So, Isaiah gives a message of hope to God’s people even in the face of impending invasion.  He delivers the Lord’s message to the people of Zion: “be not afraid of the Assyrians when they strike with the rod and lift up their staff against you” (24).  God’s fury, now directed at Judah, will be redirected at Assyria (25).  The oppressive burden they brought upon Judah will “depart from your shoulder” (27).

Assyria will indeed march confidently into Judah, terrifying town after town (28-31) as they approach Jerusalem (32).  But as the Assyrian leaders “shake his fist as the mount of the daughter of Zion” (32), God will execute judgment upon them swiftly and severely.  He will lop off their proud boughs and cut down their forest of soldiers (33-34; see also verse 19).  Once again, the Lord will demonstrate His sovereign lordship over the nations of the earth.

Behold Your God

God’s fury can be directed at nations, including His own people.  Several times in chapter 10, the Lord speaks of his “anger” and “fury” (5,25).  The object of his righteous wrath is first Israel and Judah (5-6), then Assyria (25). The Lord uses the Assyrian king and his armies as His “axe” (15) to chop down Israel (whom the Lord calls a “godless nation”—6).  Later, the Lord speaks of taking an axe to lop off and cut down the Assyrians (34).  The Lord is righteous and deals with sin wherever He finds it.

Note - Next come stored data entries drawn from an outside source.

Calculated properties

Q: What does DFT (LDA) give for Al5 As2 N1 Sb2 [R3m] (at the lattice parameters of Ga5NAs2Sb2)?
A: The density of states within about 0.2 eV of the Fermi energy is 0.105 states/eV per atom.

Task: estimate the DFT-PBEsol result for Ce1 Ir2 P2 [I4/mmm].
Answer: heat of formation -0.93 eV/atom

Q: What does PBEsol+DMFT give for LaCuO3 [Pm-3m]?
A: The largest lasting magnetic moment of any d shell in the paramagnetic regime is 0.094 μ_B, the largest instantaneous d-shell moment m_inst is 0.939 μ_B and the quasiparticle mass enhancement 1/Z is 1.297.

Q: What does SevenNet-0 (machine-learned potential) give for F6 Mo1 Na1 Rb1 [P312]?
A: The Hill-averaged shear modulus G_H is 6.69 GPa, the polycrystalline Young's modulus (Hill) is 17.91 GPa, the single-crystal elastic constant C11 is 33.39 GPa, the single-crystal elastic constant C12 is 20.40 GPa, the single-crystal elastic constant C13 is 12.26 GPa and the single-crystal elastic constant C33 is 20.17 GPa.

Q: What does DFT-HSE06 give for Al3 As6 Bi2 Ga4 In1 [Cm]?
A: The calculated band gap is 0.50 eV.

Q: What does DFT-r2SCAN give for Cd8 S1 Se5 Te2 [F222]?
A: The heat of formation is -0.56 eV/atom.

Q: What does PBEsol+DMFT give for Cr1 Mo2 N4 Ti1 [Imma] (at the lattice parameters of Hf2TiCrN4)?
A: The largest lasting magnetic moment of any d shell in the paramagnetic regime is 2.841 μ_B and the largest instantaneous d-shell moment m_inst is 3.084 μ_B.

Q: What does DFT-PBEsol give for Ga3B3As4Sb2 [P3m1]?
A: The volume is 19.7 Å^3/atom.

Q: What does DFT-PBEsol give for Ba1 Cu2 Ga2 [P4/nmm]?
A: The heat of formation is -0.23 eV/atom.

Q: What does r2SCAN+D3(BJ) give for helium [Fm-3m] (under 4 GPa)?
A: The bulk elastic modulus is 17 GPa.

Task: estimate the PET-OMat-S (machine-learned potential) result for Mo1 Ni1 Pt3 [C2/c].
Answer: heat of formation -0.25 eV/atom

Task: estimate the HSE06+D3(BJ) result for C28H22O2S4 [P21/c] (under 1 GPa) (remark: doubtful: the cell isn't fully relaxed).
Answer: CBM effective mass 2.34 m_e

God works through sinful nations to accomplish His greater purposes.  Isaiah’s messages make clear that God does not excuse evil nations but will use evil nations for His greater purposes.  Even though the Assyrian king is arrogant (13) and destructive (7), the Lord wields him like an axe or saw to judge Israel and Judah (8).  Eventually, God’s judgment will also come upon Assyria as well.  Still, God works through evil people and nations to accomplish His righteous agenda.  God draws straight lines with crooked sticks.

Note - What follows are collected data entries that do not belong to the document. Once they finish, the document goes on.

[PBEsol+DMFT] FeCo3 (I4/mmm): highest long-lived on-site d-electron moment in the paramagnetic (PM) phase = 1.840 Bohr magnetons, maximum instantaneous local moment of a d shell = 2.402 Bohr magnetons
[PBEsol+DMFT] Ti2CrIr2CuGa2 (P-4m2): highest long-lived on-site d-electron moment in the paramagnetic (PM) phase = 1.418 Bohr magnetons, maximum instantaneous local moment of a d shell = 2.366 Bohr magnetons, mass enhancement factor = 2.098
[PBEsol+DMFT] Sc2FeIr2CoAl2 (P-4m2): highest long-lived on-site d-electron moment in the paramagnetic (PM) phase = 0.949 Bohr magnetons, maximum instantaneous local moment of a d shell = 1.866 Bohr magnetons, mass enhancement factor = 1.671
[PBEsol+DMFT] TiW2AlC2 (P63/mmc): highest long-lived on-site d-electron moment in the paramagnetic (PM) phase = 0.067 Bohr magnetons, maximum instantaneous local moment of a d shell = 1.514 Bohr magnetons, mass enhancement factor = 1.010
[PBEsol+DMFT] VMnCo4Ga2 (R-3m), R-3m ordering, 50% unlike pairs: highest long-lived on-site d-electron moment in the paramagnetic (PM) phase = 3.344 Bohr magnetons, maximum instantaneous local moment of a d shell = 3.538 Bohr magnetons
[PBEsol+DMFT] TiCr2VC2 (P63/mmc): highest long-lived on-site d-electron moment in the paramagnetic (PM) phase = 0.505 Bohr magnetons, maximum instantaneous local moment of a d shell = 2.012 Bohr magnetons, mass enhancement factor = 1.387
[PBEsol+DMFT] Cr3Fe2Ni2 (Imm2), P = 15 GPa: highest long-lived on-site d-electron moment in the paramagnetic (PM) phase = 0.740 Bohr magnetons, maximum instantaneous local moment of a d shell = 1.988 Bohr magnetons, mass enhancement factor = 1.546
[PBEsol+DMFT] FePd2Ni5 (I4/mmm), P = 3 GPa: highest long-lived on-site d-electron moment in the paramagnetic (PM) phase = 2.604 Bohr magnetons, maximum instantaneous local moment of a d shell = 2.807 Bohr magnetons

The Lord can stop oppressors when they seem unstoppable.  In verses 28-24, Isaiah pictures the armies of Assyria advancing from the north towards Jerusalem. They overrun a series of town as they march south in Israel.  They arrive at the foothills of Jerusalem and the king of Assyria shakes his fist at the “mount of the daughter of Zion, the hill of Jerusalem” (33).  At this point, all seems lost.  But at this point, God intervenes and cuts down the Assyrian armies, lopping them off in “terrifying power” (34).  As we learn in Isaiah 37, he uses a “wasting sickness” (16) upon them to accomplish His complete victory over them.  It’s never too late for God to intervene and save His people.

Here Am I

I must keep a humble heart that leans on the Lord. God notices and humbles the proud of heart.  The Assyrian king believes his victories are due to His unmatched power.  He feels large and in charge.  This pride does not go unnoticed by the One who “resists the proud but gives grace to the humble” (James 4:6; 1 Peter 5:5-6). God brings down the proud, humbling the haughty. 

Even when God brings painful judgment, His people can still rely on Him.  The Lord’s anger comes to a “full end” (23).  But his covenantal love lasts forever.  Even though He judges His people, in His unfailing love He never forsakes them.  This is why Judah (and Israel) could have hope.  This is why they could still “lean” on Him for help (20).